And typically this is how kubernetes APIs work: create desired state via the API, desired state is stored, controller works asyncronously to make the cluster state match the desired state.
For example: the deployment api allows you to create a deployment object that defines pods. The deployment controller (running in controller-manager) creates replicasets in response to the deployment object and updates the status.
This is especially apparent if you stop controller manager entirely and try to create an object like a deployment:
Without controller-manager running, the deployment object (which can still be created!) has no status, and no pods are created.
But there are actually a small set of apis that aren't directly managed by a controller in this way.

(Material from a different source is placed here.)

α-cristobalite SiO2(101) surface with 4.9 OCH3/nm², band of the antisymmetric C-H stretch of CH3 bonded to O (16 modes per cell), slab model with a cell area of 1.6 nm² / rev-vdW-DF2 (remark: such values missed their lab check in r2SCAN+rVV10) / harmonic wavenumber (intensity-weighted mean) 2995 cm-1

SubjectAccessReview
is one of them:
SubjectAccessReview
responds with a status even without controller-manager.
There's another api that you're probably familiar with that is also available without controller-manager:
Pods work without controller-manager as well! In this case, the kubelet is the controller for the pods.
Most of this so far is probably not too surprising - but it's good background material for some of the other topics.
2. Group, Version, and Resource identify APIs.
Group, Version, and Kind identify objects.
Most APIs in kubernetes deal with objects.
Objects are associated a group, version, kind, and resource:
- The kind is the familiar name you see at the top of a kube manifest.
kind: Deployment
,kind: Role
, etc. - Each object is accessible via an API endpoint. Every kind is associated with some resource, which is the name used to access the object via the API. For most objects, the resource is just a variant of the kind name (i.e.
Kind: Pod
is accessible via the resource typepods
). Some APIs may expose the same Kind under different resource names, but it is rare. - Each
kind
has a set of versions, which may have different schemas. - Each
kind
is organized into a group.
The apiVersion is a combination of the group and version for a specific object.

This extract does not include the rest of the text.